While capacity creation in manufacturing and construction takes 2-3 years to reflect on ground, the manufacturing and construction sectors have the largest backward and forward linkages with the rest of the economy. My aim would be to leverage the budgetary platform for initiatives like Make in India and Smart Cities for ensuring job creation and livelihood security in manufacturing, construction, and urban infrastructure.

In addition, I would also earmark for capacity expansion and modernisation of Indian Railways. One strategic intervention here would be an IPO for an IPO for Indian Railways' star eCommerce entity IRCTC which will be valued at least USD 5-6 billion today.

3. Emboss Ease Of Doing Business

A business friendly institutional and administrative architecture minimises deadweight loss and results in productivity enhancements for the economy. I would undertake the following steps for significant improvement in this sphere for both domestic and foreign investors:

• Formalise the implementation of GST, the biggest structural revenue reform by far, from April 2016 through budgetary allocations for requisite infrastructure and state governments (in line with the recommendations of the 14th Finance Commission).

• Review and postpone GAAR (General Anti Avoidance Rule) by at least two years in addition to substitution of DDT (Dividend Distribution Tax) with WHT (Withholding Tax) and broadening the coverage of Safe Harbour Rules for international transfer pricing.

• Correcting the inverted duty structure on manufactured products and rationalising MAT (in line with global standards) for SEZs.

• Complete adoption of digitisation across ministries for administrative clearances.

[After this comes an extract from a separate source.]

acac* + CH3OH* → Hacac* + CH3O* on Ru(0001), Hacac: acetylacetone (enol), acac: acetylacetonate by harmonic transition-state theory on optB88-vdW//rev-vdW-DF2 (remark: the same calculation in rev-vdW-DF2 missed its lab check on barriers) → log10 k_fwd (s⁻¹ per site, unit coverages) at 200 °C 11.9, log10 k_fwd (s⁻¹ per site, unit coverages) at 300 °C 11.9, log10 k_fwd (s⁻¹ per site, unit coverages) at 400 °C 11.9, lg(k_rev/s⁻¹) at 300 °C, site-normalised, unit coverages 11.7
CH2C(C)O* + O* → CHC(C)O* + OH* step on the (321) surface of Mo by harmonic transition-state theory on RPBE//rev-vdW-DF2 → log10 k_fwd (s⁻¹ per site, unit coverages) at 200 °C -1.5, log10 k_fwd (s⁻¹ per site, unit coverages) at 300 °C 1.0, log10 k_fwd (s⁻¹ per site, unit coverages) at 400 °C 2.8, lg(k_rev/s⁻¹) at 300 °C, site-normalised, unit coverages 3.6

4. Leverage Finance For Furthering Investment Revival

The delivery of financial services through markets, institutions, access, and incentivised behaviour can significantly improve intermediation and allocation of capital through the economy. In this context, I would:

• Boost financial savings for funding infrastructure activities via tax free status for infrastructure/municipal bonds. In addition, reduction in STT (Securities Transaction Tax) and CTT (Commodity Transaction Tax), and upward calibration of increase in income tax slabs would incentivise 'aam aadmi' for diverting physical savings into financial savings.

• Introduce Finance SEZs through budgetary capital for developing India as a global hub for financial services exports.

• Remove tax distortions for bank deposits: Encourage deposits by reducing lock in period of bank deposits eligible for tax rebate to 3 years from 5 years and enhancing threshold for mandatory TDS on interest income to Rs 50,000 a year (from Rs 10,000 currently). I would also look at raising the investment limits under sections 80C and 80D to encourage more retail financial savings.

While the budgetary design would be pro investments, I would ensure that the icing lies in inclusiveness. Cooperative Federalism in execution of centrally sponsored flagship schemes, use of DBT (Direct Benefit Transfer) for subsidy disbursal, increased capital allocation for flagship programs on health, education & sanitation, and expansion of the Jan Dhan Yojana will improve social, financial, and technological inclusion. In my opinion, a budgetary exercise on these lines will unleash an era of synergy in monetary and fiscal policies for generation of sustainable growth impulses.